When to Use Correlated Subqueries

  1. Row-Specific Logic:

    • When the logic for a row in the outer query requires calculating a value dynamically based on other rows in the same or a related table.
  2. Complex Filtering:

    • To filter rows based on aggregates or comparisons that are not directly available in the table, such as finding rows based on a sequential count or range.
  3. Replacing Window Functions:

    • In cases where window functions (like ROW_NUMBER(), RANK(), etc.) are unavailable or not allowed, correlated subqueries can provide similar functionality.
  4. Avoiding Explicit Joins:

    • When you don’t want to explicitly write self-joins but still need to compare rows within the same table.

Advantages

  • Simplicity:
    • Can sometimes be easier to understand or write compared to explicit joins or derived tables.
  • Flexibility:
    • Handles row-specific logic that might otherwise require multiple joins or additional tables.
  • Reduced Code Overhead:
    • No need to materialize intermediate results or write extensive groupings.

Disadvantages

  • Performance:
    • Correlated subqueries are evaluated for each row in the outer query, leading to potentially poor performance for large datasets.
    • May not leverage indexes as effectively as joins or window functions.
  • Complexity with Scaling:
    • Becomes inefficient when datasets grow, as the subquery runs multiple times.

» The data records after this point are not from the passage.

| Formula | Space group | Method | Remark | Result |
|---|---|---|---|---|
| Cr2Ti2O7 | C2/c | ML-r2SCAN + SOC | - | linear-in-k valence-band spin-splitting parameter 0.0000 eV Å |
| Sc3Zr2In3 | Immm | ML-DFT-r2SCAN | - | transverse elastic wave velocity vt 2.60 km s⁻¹ |
| CdY4As4Se | R3m | ML-r2SCAN+rVV10 | - | vibrational free energy at 50 K 26.2 meV per atom |
| K(110) on Ga2O3(010) (β-gallia structure) | - | ML-r2SCAN+rVV10 | this method failed a lab check | Young's contact angle 0 deg |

When Not to Use Correlated Subqueries

  1. Large Datasets:
    • They can lead to performance bottlenecks due to repeated evaluation for each row in the outer query.
  2. When Window Functions are Available:
    • Window functions are generally more efficient and easier to optimize.
  3. Readability Concerns:
    • If the logic becomes too complex, using explicit joins or Common Table Expressions (CTEs) can make the query easier to understand.

Key Takeaways

  • Correlated subqueries are powerful but should be used judiciously due to potential performance costs.
  • They’re ideal for row-specific logic and dynamic filtering when joins or window functions aren’t feasible.
  • For performance-critical queries, always evaluate alternative approaches like window functions or joins.